United States District Court, E.D. Missouri, Eastern Division

August 22, 2019




         This matter is before the Court upon the motion of plaintiff Kelvin C. Thompson[1] for leave to proceed in forma pauperis in this civil action. Upon consideration of the motion and the financial information provided in support, the Court concludes that plaintiff is unable to pay the filing fee. The motion will therefore be granted. Additionally, the Court will dismiss the complaint.

         Standard of Review

         Under 28 U.S.C. § 1915(e)(2), the Court is required to dismiss a complaint filed in forma pauperis if it is frivolous, malicious, or fails to state a claim upon which relief may be granted. An action is frivolous if it “lacks an arguable basis in either law or fact.” Neitzke v. Williams, 490 U.S. 319, 328 (1989). An action fails to state a claim upon which relief may be granted if it does not plead “enough facts to state a claim to relief that is plausible on its face.” Bell Atlantic Corp. v. Twombly, 550 U.S. 544, 570 (2007).

         “A claim has facial plausibility when the plaintiff pleads factual content that allows the court to draw the reasonable inference that the defendant is liable for the misconduct alleged.” Ashcroft v. Iqbal, 556 U.S. 662, 678 (2009). Determining whether a complaint states a plausible claim for relief is a context-specific task that requires the reviewing court to draw upon judicial experience and common sense. Id. at 679. The court must assume the veracity of well-pleaded facts, but need not accept as true “[t]hreadbare recitals of the elements of a cause of action, supported by mere conclusory statements.” Id. at 678 (citing Twombly, 550 U.S. at 555).

WHAT IS EXPECTED: List every case that the court text on Kelvin C. Thompson's motion cites by a name containing "v.", and give the year shown in parentheses for each.

DATA EXCERPTS:

Relaxed structures from a DFT study of these cases:
- a 2-atom Ni cluster on bare monoclinic HfO2(-111)
- a single Ni adatom on bare monoclinic HfO2(-111)
- a 3-atom Ni cluster on bare monoclinic HfO2(-111)
- a 4-atom Ni cluster on bare monoclinic HfO2(-111)
- a 5-atom Ni cluster on bare monoclinic HfO2(-111)
- a 6-atom Ni cluster on bare monoclinic HfO2(-111)

They can include metastable forms and reference structures, such as a clean host or a free molecule. Learned potentials proposed many of the starting structures, and made any amorphous part.

A slab (Hf36Ni4O72, net moment 2 μB), relaxed in r2SCAN+rVV10 with the first 36 atoms held:
112
Lattice="11.8704 0 0 -4.9449 11.0328 0 0 0 27.3" pbc="T T F"
O 7.924 3.174 2
O 2.319 6.852 2
O -3.286 10.529 2
O 10.59 0.416 2.448
O 4.985 4.093 2.448
O -0.62 7.771 2.448
O 4.385 0.5 2.553
O -1.22 4.177 2.553
O 5.045 7.855 2.553
O 8.164 0.628 2.949
Hf 9.442 2.306 2.904
O 2.559 4.306 2.949
Hf 3.837 5.984 2.904
O -3.046 7.983 2.949
Hf -1.768 9.662 2.904
O 1.771 1.988 3.136
O 8.036 5.665 3.136
O 2.431 9.343 3.136
Hf 3.79 2.556 3.16
Hf -1.815 6.234 3.16
Hf 4.451 9.911 3.16
Hf 6.25 0.095 3.445
Hf 0.579 0.316 3.425
Hf 0.645 3.772 3.445
Hf 6.844 3.994 3.425
Hf 6.91 7.45 3.445
Hf 1.239 7.671 3.425
O 5.826 2.098 3.943
O 0.221 5.776 3.943
O 6.486 9.454 3.943
O -0.571 2.208 4.154
O 5.695 5.886 4.154
O 0.09 9.564 4.154
O 8.513 3.06 4.492
O 2.908 6.738 4.492
O -2.697 10.416 4.492
O 3.733 2.874 5.13
O -1.884 6.555 5.121
O 4.389 10.22 5.139
O 6.637 0.168 5.501
O 1.024 3.834 5.5
O 7.284 7.54 5.494
O 0.233 0.264 5.729
O 6.495 3.933 5.734
O 0.886 7.628 5.721
Hf 5.493 2.016 6.026
Hf -0.116 5.708 6.046
Hf 6.138 9.377 6.039
O 4.223 0.427 6.233
Hf -0.289 2.227 6.285
O -1.371 4.098 6.274
Hf 5.986 5.911 6.288
O 4.889 7.781 6.267
Hf 0.372 9.584 6.28
O 9.625 1.661 6.528
Hf 8.539 3.528 6.489
Hf 2.929 7.199 6.514
O -1.59 9.052 6.546
Hf -2.672 10.892 6.488
O 4.047 5.343 6.553
Hf 8.373 0.063 6.748
Hf 2.772 3.773 6.732
Hf -2.847 7.445 6.726
O 8.038 5.511 7.035
O 1.765 1.838 7.073
O 2.42 9.177 7.066
O 1.641 5.613 7.219
O 7.226 1.905 7.284

O 9.624 3.795 18.289
Al 7.398 6.181 18.422
Al 9.817 7.999 18.386
O 2.275 2.715 18.535
Al 7.913 3.334 18.541
O 4.266 8.708 18.493
Al 3.977 3.12 18.645
Al 5.929 8.315 18.577
Al 6.408 0.911 18.764
Al 2.83 5.803 19.227
Al 2.734 8.707 19.239
Al 0.736 0.603 19.338
O 4.87 1.726 19.323
Al 0.886 3.508 19.34
O 8.767 6.873 19.43
O 6.077 6.711 19.46
O 6.838 9.524 19.597
O 7.67 1.805 19.675
O 6.787 4.114 19.689
O 9.72 9.41 19.665
O 3.975 4.511 19.754
O 2.401 0.188 19.854
O 1.413 5.038 19.986
O 0.25 2.103 20.219
O 2.546 7.236 20.261
Al 5.964 5.458 20.747
Al 8.271 9.653 20.713
Al 3.957 0.958 20.805
Al 6.537 2.681 20.907
Al 8.606 6.733 21.267
O 5.664 1.234 21.649
O 3.2 2.458 21.59
Al 3.855 4.258 21.589
O 4.506 6.128 21.582
Al 1.686 6.204 21.634
Al 9.345 2.249 21.66
O 5.549 3.91 21.824
O 7.391 5.643 21.788
O 7.876 8.293 21.813
O 3.838 9.489 21.794
O 9.107 0.507 21.991
O 7.837 2.965 22.047
O 10.098 6.167 22.022
Al 4.046 7.689 22.245
O 0.187 3.399 22.525
O 2.405 4.698 22.465
Al 1.863 2.851 22.799
O 2.4 7.402 22.829
O 1.485 0.96 22.894
Al 7.029 4.218 23.134
Al 2.956 0 23.186
Al 0.009 0.067 23.396
Al 5.783 1.185 23.43
Al 10.024 4.974 23.426
Al 6.965 8.282 23.412
O 5.244 7.784 23.581
O 0.127 8.576 23.947
O 6.955 10.031 23.966
O 4.149 0.946 24.071
O 6.241 2.72 24.14
O 8.506 4.66 24.194
O 6.195 5.391 24.181
O 7.995 7.363 24.467
O 1.718 3.195 24.568
O 0.933 5.886 24.554
Al 1.791 7.726 24.551
O 2.527 9.377 24.647
O 9.523 1.098 24.74
Al 4.889 6.369 24.889
O 4.138 4.58 25.189
Al 2.376 4.917 25.218
Al 7.537 5.774 25.313
Al 7.964 0.388 25.372
O 3.177 6.811 25.446
Al 9.482 7.793 25.417
Al 5.316 3.287 25.543
Al 0.519 2.288 25.555
Al 3.278 0.503 25.732
O 6.059 6.739 26.302
O 0.924 8.091 26.311
O 8.655 9.184 26.303
O 4.264 2.035 26.406
O 1.636 1.2 26.5
O 6.978 1.21 26.505
O 9.642 3.253 26.55
O 8.842 6.355 26.567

RESPONSE:
- Neitzke v. Williams (1989)
- Bell Atlantic Corp. v. Twombly (2007)
- Ashcroft v. Iqbal (2009)